● **Text block**:
○ ○ ○ ○ ○
Desulfurization properties of K12 sorbent in 5% O2 at 100 °C with different steam contents: (a) removal efficiency of SO2 and (b) sulfur capacity of sorbent.
Figure 5b shows the sulfur adsorption capacity at the breakthrough point of K12 sorbents when operating at different steam contents. The breakthrough sulfur capacity of K12 increased from 9.69 to 340.87 mg S/g sorbent when the steam concentration was increased from 0 to 10%. On further increasing the stream content, the breakthrough sulfur capacity of K12 decreased significantly with breakthrough sulfur capacity reduced to 203.10 mg S/g sorbent upon 15% steam. These results agree with the desulfurization results in Figure 5a, which indicate an optimum steam concentration of 10% for K12. Therefore, it is believed that high steam concentration in the flue gas made it difficult for the desulfurization process to take place in the char-supported KOH sorbents. The inhibition of SO2 adsorption with steam is possibly caused by water molecules occupying the active sites and blocked the pores of the char sorbent. The inhibition of SO2 adsorption with high steam concentration is possibly caused by water molecules occupying the active sites and blocked the pores of the char sorbent.1 Therefore, it is believed that high steam concentration in the flue gas made it difficult for the desulfurization process to take place in the char-supported KOH sorbents.
○ ○ ○ ○ ○
● **Your task**:
List every breakthrough sulfur capacity value given for K12 in the text on desulfurization with steam, each with its steam concentration.
○ ○ ○ ○ ○
triclinic C₂₇H₂₀Br₂O₃ (space group P1, no. 1), (102)-oriented surface, from the bulk band edges by ML-r2SCAN meta-GGA -> valence band maximum below the vacuum level 5.6 eV
MgFe2O4 (space group Fd-3m), (311) surface, from the bulk band edges by ML-HSE06 hybrid DFT -> valence band maximum below the vacuum level 6.9 eV
cubic Ca₆TcO₈ (space group Fm3̄m, no. 225), (100)-oriented surface, from the bulk band edges by ML-r2SCAN meta-GGA -> valence band maximum below the vacuum level 3.6 eV
triclinic NaPtPaS₃ (space group P1̄, no. 2), (100)-oriented surface, from the bulk band edges by ML-r2SCAN meta-GGA -> valence band maximum below the vacuum level 4.0 eV
triclinic GdAlGa₃B₃C₄O₄ (space group P1̄, no. 2), (001)-oriented surface, from the bulk band edges by ML-r2SCAN meta-GGA -> valence band maximum below the vacuum level 4.6 eV
monoclinic Y₄N₂Te₃ (space group P2₁/c, no. 14), (100)-oriented surface, from the bulk band edges by ML-r2SCAN+rVV10 -> valence band maximum below the vacuum level 5.2 eV
orthorhombic SrYCuS₃ (space group Cmcm, no. 63), (001)-oriented surface, from the bulk band edges by ML-HSE06 hybrid DFT -> valence band maximum below the vacuum level 5.4 eV
Y3In5S12 (space group P21/m), (001) surface, from the bulk band edges by ML-HSE06 hybrid DFT -> valence band maximum below the vacuum level 7.0 eV
La(P2S6)2 (space group I41/a), (100) surface, from the bulk band edges by ML-HSE06 hybrid DFT -> valence band maximum below the vacuum level 6.8 eV
triclinic ScAsS₄ (space group P1̄, no. 2), (001)-oriented surface, from the bulk band edges by ML-r2SCAN+rVV10 -> valence band maximum below the vacuum level 6.7 eV
MgGeF6 (space group Fm-3m), (100) surface, from the bulk band edges by ML-HSE06 hybrid DFT -> valence band maximum below the vacuum level 12.1 eV
monoclinic ScVWO₇ (space group P2₁/c, no. 14), (001)-oriented surface, from the bulk band edges by ML-r2SCAN meta-GGA -> valence band maximum below the vacuum level 9.0 eV
monoclinic Mg₄V₃O₇ (space group C2/m, no. 12), (131)-oriented surface, from the bulk band edges by ML-r2SCAN+U -> valence band maximum below the vacuum level 2.3 eV
tetragonal distrontium stannate (space group I4/mmm, no. 139), (001)-oriented surface, from the bulk band edges by ML-r2SCAN meta-GGA -> valence band maximum below the vacuum level 4.6 eV
Zn2SRuO6 (space group P21/c), (101) surface, from the bulk band edges by ML-HSE06 hybrid DFT -> valence band maximum below the vacuum level 6.1 eV
orthorhombic Ag₂GeSeO₂ (space group Cmc2₁, no. 36), (100)-oriented surface, from the bulk band edges by ML-r2SCAN meta-GGA -> valence band maximum below the vacuum level 5.6 eV
SrSiO3 (space group C2/c), (10-1) surface, from the bulk band edges by ML-HSE06 hybrid DFT -> valence band maximum below the vacuum level 8.1 eV
tetragonal CuAl₅Te₈ (space group P4̄2m, no. 111), (100)-oriented surface, from the bulk band edges by ML-HSE06 hybrid DFT -> valence band maximum below the vacuum level 5.5 eV
orthorhombic Ba₄PdTi₂O₁₀ (space group Cmce, no. 64), (001)-oriented surface, from the bulk band edges by ML-r2SCAN meta-GGA -> valence band maximum below the vacuum level 5.7 eV
triclinic BaSn(O₂)₂ (space group P1̄, no. 2), (110)-oriented surface, from the bulk band edges by ML-r2SCAN meta-GGA -> valence band maximum below the vacuum level 4.9 eV
orthorhombic MgBeZn₃S₃O₁₄ (space group Pnma, no. 62), (120)-oriented surface, from the bulk band edges by ML-HSE06 hybrid DFT -> valence band maximum below the vacuum level 9.1 eV
rhombohedral GdBi₃O₆ (space group R3̄m, no. 166), (101̄7)-oriented surface, from the bulk band edges by ML-r2SCAN meta-GGA -> valence band maximum below the vacuum level 4.9 eV
rhombohedral AcH₃F₆ (space group R3m, no. 160), (112̄0)-oriented surface, from the bulk band edges by ML-r2SCAN meta-GGA -> valence band maximum below the vacuum level 9.5 eV
Rb2Te (space group Fm-3m), (110) surface, from the bulk band edges by ML-HSE06 hybrid DFT -> valence band maximum below the vacuum level 4.3 eV
LuGaTeO6 (space group P312), (11-22) surface, from the bulk band edges by ML-HSE06 hybrid DFT -> valence band maximum below the vacuum level 8.7 eV
monoclinic diterbium trioxide, (201̄)-oriented surface, from the bulk band edges by ML-r2SCAN meta-GGA (remark: 4f levels left out) -> valence band maximum below the vacuum level 6.5 eV
monoclinic KIn₅S₇ (space group P2₁/m, no. 11), (001)-oriented surface, from the bulk band edges by ML-r2SCAN meta-GGA -> valence band maximum below the vacuum level 5.0 eV
CHKN2 (space group P212121), (001) surface, from the bulk band edges by ML-HSE06 hybrid DFT -> valence band maximum below the vacuum level 5.6 eV
tetragonal ytterbium vanadate (space group I4₁/a, no. 88), (112)-oriented surface, from the bulk band edges by ML-r2SCAN meta-GGA -> valence band maximum below the vacuum level 7.5 eV
orthorhombic Ba₂PtO₃ (space group Immm, no. 71), (110)-oriented surface, from the bulk band edges by ML-HSE06 hybrid DFT -> valence band maximum below the vacuum level 4.2 eV
triclinic K₂Ni(SeO₄)₂·2H₂O (space group P1̄, no. 2), (011̄)-oriented surface, from the bulk band edges by ML-r2SCAN+U -> valence band maximum below the vacuum level 7.0 eV
La3Be2Cl9O38 (space group P63/m), (10-10) surface, from the bulk band edges by ML-r2SCAN meta-GGA -> valence band maximum below the vacuum level 9.1 eV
○ ○ ○ ○ ○
● **Reply**:
- 9.69 mg S/g sorbent at 0% steam
- 340.87 mg S/g sorbent at 10% steam
- 203.10 mg S/g sorbent at 15% steam